Why Do I see more threads per SPID in sysprocesses than MAXDOP?

Most of the Customers using sql server 2000,2005 and 2008 have this doubt in their mind when using parallelism in sql server.

Why Do I see more threads per SPID in sysprocesses than MAXDOP?

The above question is being addressed in the following blog by Bob Dorr from SQL Server Escalation Services,

https://blogs.msdn.com/psssql/archive/2008/02/13/how-it-works-sql-server-per-query-degree-of-parallelism-worker-count-s.aspx

But we will try to provide some more clarification on this issue, in this blog by explaining the behaviour of query processor when dealing with parallelism with the help of following example.

We have used the following script from the book "Inside Sql server 2005 Query Tuning and Optimization" by Kalen Delaney, to induce parallelism in the execution plan,

create table [HugeTable1]

(

[Key] int,

[Data] int,

[Pad] char(200),

Constraint [PK1] PRIMARY KEY ([Key])

)

SET NOCOUNT ON

DECLARE @i int

BEGIN TRAN

set @i = 0

WHILE @i < 250000

BEGIN

   INSERT [HugeTable1] Values (@i,@i,NULL)

   SET @i = @i + 1

   if @i % 1000 = 0

   BEGIN

      COMMIT TRAN

      BEGIN TRAN

   END

END

COMMIT TRAN

SELECT [KEY],[DATA],[PAD] INTO [HugeTable2] FROM HugeTable1

ALTER TABLE [HugeTable2] ADD CONSTRAINT [PK2] PRIMARY KEY ([Key])

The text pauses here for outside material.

ML-r²SCAN+rVV10 with HSE06 band edges gives a rhombohedral Pt₃Te₄(0001)/cubic SrTiO₃(110) Schottky contact (remark: this method failed a lab check) an electron injection barrier of 0.88 eV.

We use the following query which displays parallelism in it’s execution plan

set statistics profile on

select T1.[Key],T1.[Data],T2.[Data] From HugeTable1 T1 Join [HugeTable2] T2 ON T1.[Key] =T2.[Key] where T1.Data < 100 OPTION (MAXDOP 2)

 

Execution Plan

|--Parallelism(Gather Streams)          

  |--Nested Loops(Inner Join, OUTER REFERENCES:([T1].[Key]))

    |--Parallelism(Repartition Streams, RoundRobin Partitioning)

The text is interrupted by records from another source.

Values estimated by a neural network for possibly hypothetical materials (not first-principles results)

[ML-r2SCAN+rVV10] amorphous lead-hafnium-sulfur (52 at.% Pb, 14 at.% Hf and 34 at.% S) (remark: a learned potential made the glass): Young's modulus E = 31.7 GPa
[ML-r2SCAN+rVV10] amorphous germanium-arsenic-selenium-sulfur (31 at.% Ge, 19 at.% As, 43 at.% Se and 7 at.% S) (remark: a learned potential made the glass): Young's modulus E = 23.0 GPa
[ML-r2SCAN+rVV10] non-crystalline Al2O3-SrO-Y2O3 (molar ratio 30.1:49.6:20.3) (remark: a learned potential made the glass): Young's modulus E = 86 GPa
[ML-r2SCAN+rVV10] a-Si16.1Al11.3P5.5Ti1.4O65.7 (remark: a learned potential made the glass): Young's modulus E = 73 GPa
[ML-DFT-r2SCAN] iron-silicon-boron amorphous alloy (71 at.% Fe, 10 at.% Si and 19 at.% B) (remark: a learned potential made the glass; the modulus is about 15% above a fully relaxed glass's): Young's modulus E = 179 GPa
[ML-r2SCAN+rVV10] a-Si21.7Al10.7B3.2O64.3 (remark: a learned potential made the glass): Young's modulus E = 72 GPa
[ML-r2SCAN+rVV10] amorphous Si50Ca22Ti21Al7 oxide (remark: a learned potential made the glass): Young's modulus E = 74 GPa
[ML-r2SCAN+rVV10] a-Al28.7Zn14.3B4.8O27.7N24.5 (remark: a learned potential made the glass): Young's modulus E = 149 GPa
[ML-r2SCAN+rVV10] a-La22.4Hf11.6Ba4.6O61.4 (remark: a learned potential made the glass): Young's modulus E = 82 GPa
[ML-DFT-r2SCAN] cobalt-molybdenum-tantalum amorphous alloy (43 at.% Co, 41 at.% Mo and 16 at.% Ta) (remark: a learned potential made the glass; the modulus is about 15% above a fully relaxed glass's): Young's modulus E = 166 GPa
[ML-r2SCAN+rVV10] a-Si20.7Ta9.2Ba3O67.2 (remark: a learned potential made the glass): Young's modulus E = 63 GPa
[ML-r2SCAN+rVV10] amorphous Ge31Te33Se36 (remark: a learned potential made the glass): Young's modulus E = 18.6 GPa
[ML-r2SCAN+rVV10] a-Al16.6Ga12.8Zn8.5Mg4.7O57.4 (remark: a learned potential made the glass): Young's modulus E = 117 GPa
[ML-r2SCAN+rVV10] amorphous C53B31Ta16 oxide (remark: a learned potential made the glass): Young's modulus E = 45.6 GPa
[ML-r2SCAN+rVV10] amorphous tin-selenium (13 at.% Sn and 87 at.% Se) (remark: a learned potential made the glass): Young's modulus E = 13.5 GPa
[ML-r2SCAN+rVV10] a-La34Mg7.5O58.5 (remark: a learned potential made the glass): Young's modulus E = 80 GPa
[ML-r2SCAN+rVV10] amorphous Fe39Si32La29 oxide (remark: a learned potential made the glass): Young's modulus E = 78 GPa
[ML-r2SCAN+rVV10] amorphous aluminum-indium-antimony-tellurium (42 at.% Al, 14 at.% In, 23 at.% Sb and 21 at.% Te) (remark: a learned potential made the glass): Young's modulus E = 48.1 GPa
[ML-r2SCAN+rVV10] a-Pb19.8Ba9.5Si7.8Zr6O56.9 (remark: a learned potential made the glass): Young's modulus E = 39.8 GPa
[ML-r2SCAN+rVV10] amorphous Zn81Ga14Al5 oxide (remark: a learned potential made the glass): Young's modulus E = 91 GPa
[ML-r2SCAN+rVV10] a-Si29.1Al3.8B1.4O65.8 (remark: a learned potential made the glass): Young's modulus E = 68 GPa
[ML-r2SCAN+rVV10] amorphous Sb48Y28B17La7 oxide (remark: a learned potential made the glass): Young's modulus E = 84 GPa
[ML-r2SCAN+rVV10] amorphous titanium-nitrogen (79 at.% Ti and 21 at.% N, density 2.633 g/cm³) (remark: a learned potential made the glass): Young's modulus E = 174 GPa
[ML-r2SCAN+rVV10] a-La30.2In5W3.1O61.8 (remark: a learned potential made the glass): Young's modulus E = 79 GPa
[ML-r2SCAN+rVV10] a-Zn18.7Si16.3Ta3.9O61.1 (remark: a learned potential made the glass): Young's modulus E = 77 GPa
[ML-r2SCAN+rVV10] amorphous Si63C29N8 at 2.610 g/cm³ (remark: a learned potential made the glass): Young's modulus E = 192 GPa
[ML-r2SCAN+rVV10] amorphous B57H43 at 2.492 g/cm³ (remark: a learned potential made the glass): Young's modulus E = 407 GPa
[ML-r2SCAN+rVV10] amorphous Ti47Mg40Ta13 oxide (remark: a learned potential made the glass): Young's modulus E = 121 GPa
[ML-r2SCAN+rVV10] a-Ta14Al10.3Hf5.7Y3.3O66.7 (remark: a learned potential made the glass): Young's modulus E = 117 GPa
[ML-r2SCAN+rVV10] a-Sn23.3Si8.2Zn2.7O65.8 (remark: a learned potential made the glass): Young's modulus E = 103 GPa
[ML-r2SCAN+rVV10] amorphous tantalum-antimony-selenium (46 at.% Ta, 22 at.% Sb and 32 at.% Se) (remark: a learned potential made the glass): Young's modulus E = 67 GPa
[ML-r2SCAN+rVV10] amorphous Fe83Si17 oxide (remark: a learned potential made the glass): Young's modulus E = 90 GPa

    | |--Clustered Index Scan(OBJECT:([AdventureWorks2008].[dbo].[HugeTable1].[PK1] AS [T1])

                                                               WHERE:([AdventureWorks2008].[dbo].[HugeTable1].[Data] as [T1].[Data]<(100)))

  |--Clustered Index Seek(OBJECT:([AdventureWorks2008].[dbo].[HugeTable2].[PK2] AS [T2]),

                                                       SEEK:([T2].[KEY]=[AdventureWorks2008].[dbo].[HugeTable1].[Key] as [T1].[Key]) ORDERED FORWARD)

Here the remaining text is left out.